Firm reportedly offered to pay only around 1/25th of amount needed for home repairs

Suncorp blasted for lowballing flood victims

Insurance News

By Gabriel Olano

Suncorp allegedly offered to pay flood victims $30,000 for a damage claim that would eventually cost $744,000 to repair, a complainant told the financial services royal commission.

According to a report by Business Insider, the commission also heard that the insurer refused to pay for temporary accommodation to Bernadette Heald and her family, whose Hunter Valley, NSW home was damaged by a storm and the accompanying floods.

“[Suncorp] were supposed to help us, and we got nothing,” she told the commission hearing. Heald is married and has two children, one having undergone a heart transplant and another with mental health issues.

Following an engineer’s report, Suncorp offered $30,000 to settle the insurance claim, but Heald and family requested a second opinion, which said the house should be demolished and rebuilt.
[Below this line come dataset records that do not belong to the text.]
| compound | symmetry | functional | shear modulus (Hill average) [GPa] | Young's modulus (Hill average) [GPa] | elastic constant C11 [GPa] | elastic constant C12 [GPa] | elastic constant C44 [GPa] | largest spin moment on one atom [μB] |
|---|---|---|---|---|---|---|---|---|
| AlRuCrHf | #216 | DFT-r2SCAN | 106.2 | 263.4 | 283.9 | 111.2 | 122.0 | 3.204 |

Compound & Case & Theory & Remark & Relaxation volume (charge +1, Fermi level at the valence band top) [Å³] & Relaxation volume (charge +1, Fermi level at the conduction band bottom) [Å³] & Slope of the formation energy with tensile biaxial strain in the (001) plane (charge +1, Fermi level at the valence band top) [meV/%] & Slope of the formation energy with tensile strain under uniaxial stress along [110] (charge +1, Fermi level at the valence band top) [meV/%] \\
\hline
Si & Nb at an interstitial site (Nb_i), minimum-energy configuration at every charge state & r2SCAN & the spin is unsure & 9.8 & 7.0 & -75 & -35 \\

Simulation summary

## ZnSnTeO₆ in P321, No. 150, 600 K
r2SCAN meta-GGA results
heat-carrier mean free path (median): 25 nm
median group velocity of heat-carrying phonons: 3.1 km/s
median lifetime of heat-carrying phonons: 6.5 ps

## Ba3NbP3O in Pnma, at 300 K
r2SCAN+rVV10 results
heat-carrier mean free path (median): 40 nm
median group velocity of heat-carrying phonons: 2.0 km/s
median lifetime of heat-carrying phonons: 18 ps

## CaZrN₂ in R3̄m, No. 166, 600 K
r2SCAN meta-GGA results
heat-carrier mean free path (median): 6.5 nm
median group velocity of heat-carrying phonons: 4.2 km/s
median lifetime of heat-carrying phonons: 1.6 ps

## Fe₂InSnO₆ in P1, No. 1, 600 K
r2SCAN+U results
heat-carrier mean free path (median): 27 nm
median group velocity of heat-carrying phonons: 3.2 km/s
median lifetime of heat-carrying phonons: 6.4 ps

## Ba3SiS5 in I4/mcm, at 300 K
r2SCAN+rVV10 results
heat-carrier mean free path (median): 10 nm
median group velocity of heat-carrying phonons: 2.1 km/s
median lifetime of heat-carrying phonons: 4.3 ps

## Mg3Ga2Se6 in R3, at 300 K
r2SCAN+rVV10 results
heat-carrier mean free path (median): 82 nm
median group velocity of heat-carrying phonons: 1.8 km/s
median lifetime of heat-carrying phonons: 40 ps

## CaFe₂O₄ in Cmcm, No. 63, 300 K
r2SCAN+U results
heat-carrier mean free path (median): 23 nm
median group velocity of heat-carrying phonons: 3.8 km/s
median lifetime of heat-carrying phonons: 5.5 ps

## Li₂CuO₂ in Immm, No. 71, 300 K
r2SCAN meta-GGA results
heat-carrier mean free path (median): 41 nm
median group velocity of heat-carrying phonons: 3.8 km/s
median lifetime of heat-carrying phonons: 9.6 ps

Suncorp rejected that opinion, the royal commission was told.

“The fact that we had to live in a house for over two-and-a-half years that was broken, that they knew about, and we had two special needs kids which they knew about right from the word go, was atrocious,” Heald said, adding that her daughter had trouble sleeping for fear of the house collapsing on them.

It was only in January 2017 that the insurer granted the family temporary accommodation. It also increased the offer to $635,000, but the Heald family rejected it and stood their ground that the payment should be $744,000, taking the case to the Financial Ombudsman Service.
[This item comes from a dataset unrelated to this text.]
DFT results

r²SCAN run on MgSnTa2O8 in Amm2, -1% (010) biaxial strain finished: hole mass (harmonic mean over directions) = 1.507 m_e
MACE-MPA-0 (machine-learned potential) run on Hf3Nb3C4 in P3m1, at 2.5 GPa finished: volume = 14.1 Å³ per atom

The house’s rebuilding is targeted to finish in early 2019.

Mark Costello, a counsel assisting the commission, asked Suncorp’s head of insurance Gary Dransfield how the insurer could mishandle the case so severely

“May I just say one thing: seeing the person affected by it puts a human face on what happened, how we failed the Heald family and for that I’m sincerely sorry,” Dransfield was quoted as saying by Business Insider.
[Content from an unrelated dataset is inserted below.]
Calculated properties

HSE06 defect energies in mass action predicts that 10^17 cm⁻³ Cd-doped GaSe from growth at 750 °C and anion share 1 (remark: in holes, at the solubility limit) has a base-10 logarithm of the doping limit per cm³ of 15.64.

Meanwhile, Ziggy Switkowski, Suncorp’s chairman, told shareholders that the commission has brought to light the industry’s poor processes and behaviours.

“While this is not always comfortable, we welcome any measures that promise to deliver improved outcomes for customers,” he said at the company’s annual general meeting.

“What we do know, is that the current regulatory environment continues to sharpen the focus on the importance of culture and behaviours in driving positive outcomes for customers,” he said.

“Our focus is on continually improving in order to meet customer and community expectations. We will continue to build a culture that appropriately balances the needs of all of our stakeholders.”